Ahmed Mohamed said he made the fireworks, called "sugar rockets," because it was cheaper than buying fireworks at a roadside stand, the defense filing said.
Mohamed told investigators that he became interested in fireworks just before July 4, public defender Adam Allen wrote...
In a similar vein, the St. Petersburg Times' synopsis of the defense ("Two road-tripping college kids on a budget") characterizes the pair as tourists on a shoestring budget.
In a pleading filed Friday, Megahed's attorney, Adam Allen, said Mohamed and Megahed were headed to Sunset Beach, N.C., the cheapest way possible.
They bought a global positioning system at Wal-Mart in Ocala, he wrote, so that they could find the cheapest gas prices at Wal-Marts and Murphy Gas Stations along the way.

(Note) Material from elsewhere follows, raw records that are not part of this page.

Estimates from a network trained on simulations for real and hypothetical materials (not first-principles results):

| compound | space group | case | theory | remark | result |
|---|---|---|---|---|---|
| ScPdSb (110) (F-43m) grown on Ge (110) (Fd-3m), lattice match 2 | - | - | ML-r2SCAN+rVV10 with HSE06 band edges | - | valence-band offset (film minus the substrate) 0.13 eV |
| rhombohedral DyS2Tl | #166 | - | ML-DD-RSH-CAM | 4f levels left out | predicted electronic band gap 2.32 eV |
| cubic NbRb3S4 | #217 | migration of the rubidium vacancy, ion charge: 1, path: the easiest | ML-r2SCAN+rVV10 on a learned potential's paths | - | activation energy for migration 0.40 eV |
| trigonal CsSc2Se2Te | #164 | - | ML-r2SCAN meta-GGA | - | modulus of rigidity 29.4 GPa |
| orthorhombic Cd2FeGaIr2Te12 | #36 | - | ML-r2SCAN+U and HSE06 | - | ion-clamped dielectric constant 13.7 |
| Rb2AgSb | Cmcm | - | ML-HSE06 hybrid DFT | - | predicted electronic band gap 1.76 eV |
| a-Zr0.61Se0.21As0.12Sb0.06 | - | - | ML-r2SCAN with HSE06's shift | a learned potential made the glass; this method failed a lab check | predicted E_Tauc 2.68 eV |
| orthorhombic GeNi2O4 | #62 | neutral oxygen-site vacancy (VO), O-rich | ML-r2SCAN+U | - | formation energy E_f 3.74 eV |
| tetragonal As4BeGe2Mg (100) | #82 | - | ML-r2SCAN meta-GGA | - | ionisation energy 5.00 eV |
| Rh2Si on a ZnO (0001) substrate | - | - | ML-r2SCAN with HSE06 band edges | this method failed a lab check | Ec − EF at the interface -0.45 eV |
| BaHf0.25Ti0.75O3/KTa0.5Nb0.5O3 heterojunction (substrate: BaTiO3(001)) | - | - | an ML model of a dielectric-dependent hybrid + spin-orbit coupling | this method failed a lab check | conduction-band offset (second layer minus the first layer) -0.20 eV |
| monoclinic Ga2Mg2Rb4Rh6S13 | #4 | - | ML-r2SCAN meta-GGA | - | Tr(κL)/3 of the isotopically pure material at 300 K (BTE, r2SCAN functional) 1.03 W/(m·K) |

When a deputy stopped the pair near a naval base on Aug. 4, Mohamed, 26, volunteered that he had "fireworks" and fuses in the car, Allen wrote, but Megahed, 21, didn't know about them.

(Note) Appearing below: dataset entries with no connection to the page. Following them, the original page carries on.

Q: What does ML-r2SCAN+rVV10 give for the Al3Sc (111)/ZrN (110) interface (remark: this method failed a lab check)?
A: The work of separation is 2.80 J/m².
# Values estimated by a neural network

LuFe₃CoAs₁₂ (R3̄) was studied in ML-DFT-r2SCAN, where its shear modulus μ equals 102 GPa.
Within ML-r2SCAN+rVV10, BL AcSe₂ (remark: this method failed a lab check) is found to have a work of adhesion (Wad) of 0.336 J/m².
Within ML-DFT-r2SCAN, the (112) surface plane of Pt₂P₃Au (Pmma) is found to have a surface formation energy of 1.02 J/m².
V_O⁰ in CdBi₄Al₆O₁₆ (C2/m) (μ_O at the O-rich limit) was studied in ML-DFT-r2SCAN, where its E_form equals 4.44 eV.
Within ML-r2SCAN, quasi-harmonic to first order, Ca3Tm4O9 (Cmm2) is found to have a mean linear thermal expansion coefficient at 300 K from r2SCAN of 9.2 ×10⁻⁶ K⁻¹.
cubic CsHgF₃ (100) deposited on hexagonal SrCuAs (101̄0) was studied in ML-r2SCAN+rVV10 with HSE06 band edges, where its band offset VBM(CsHgF₃) − VBM(SrCuAs) equals -2.60 eV.
Within ML-DFT-HSE06, BaCa3Te3O (P-43m) is found to have an enthalpy of formation of -2.03 eV atom⁻¹.
Within ML-DFT-HSE06, ThH₅C₂PO₃ (Cc) is found to have a high-frequency relative permittivity of 3.02.
the a-Al₂O₃/crystalline IrNb interface, with 2 O/nm² at the interface was studied in ML-DFT-r2SCAN (remark: a learned potential made the glass; this method failed a lab check), where its metal gate effective work function equals 4.50 eV.
Within ML-r2SCAN+rVV10, cubic CaS (100) on top of rhombohedral LiRhO₂ (101̄4) (remark: this method failed a lab check) is found to have an ideal work of separation (W_sep) of 1.19 J/m².
Within an ML model of a dielectric-dependent hybrid + SOC, the interface of SrZrₓSn₁₋ₓO₃ (x = 0.75) with K₀.₅Na₀.₅Ta₀.₅Sb₀.₅O₃, strained to SrTiO₃ (001) (remark: this method failed a lab check) is found to have a band offset VBM(SrZr₀.₇₅Sn₀.₂₅O₃) − VBM(K₀.₅Na₀.₅Ta₀.₅Sb₀.₅O₃) of 0.19 eV.
Within ML-DFT-HSE06, RbTlB₂Br₈ (Cm) is found to have an estimated band gap Eg of 5.16 eV.
Sr₃MgCoO₆ (C2/c) was studied in ML-r2SCAN+U, where its bulk modulus K equals 118 GPa.
Within ML-r2SCAN with HSE06 band edges, Mg on Cu's site in AgCu2PSe4 (I-42m) (remark: further charges may be stable) is found to have an E(0/1+) - E_VBM of 1.26 eV.
amorphous Al85Ta15 oxide was studied in ML-r2SCAN+rVV10 (remark: a learned potential made the glass), where its density equals 4.31 g/cc.
SrNi₂BeO₄ (I4̄2m) was studied in ML-DFT-r2SCAN, where its estimated band gap Eg equals 0.77 eV.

According to the pleading, Mohamed, who had been in the United States only six months, became fascinated with fireworks before July 4, when he learned they were widely available. But after visiting several fireworks stands, he decided they were too expensive.
So, he turned to YouTube for instructions on how to make "sugar rockets" with stump remover, sugar and cat litter. Mohamed brought the fireworks on the beach road trip with his buddy in hopes he could find an open field to try shooting them off again, Allen wrote...
Reviewing the 'road-trip on a budget defense'
The price of a Garmin eTrex GPS at Wal-Mart ranges from about $105 to $260. And let's say the GPS magically allows you to find gas stations where fuel is a whole 10 cents-a-gallon cheaper than normal.
Thus, to pay for the $105 GPS, the pair would have had to consume over 1,000 gallons of gas. At 24 miles-per-gallon, that's roughly around the world: 24,000 miles.
I'm not sure I would've gone with the "I had to buy a GPS to find cheap gas" argument.
And you can buy one heck of a lot of fireworks for $105 -- the price of the GPS.
This is just a hunch, but I'm guessing the defense team doesn't consist of Louis Nizer, Samuel Leibowitz, or Clarence Darrow.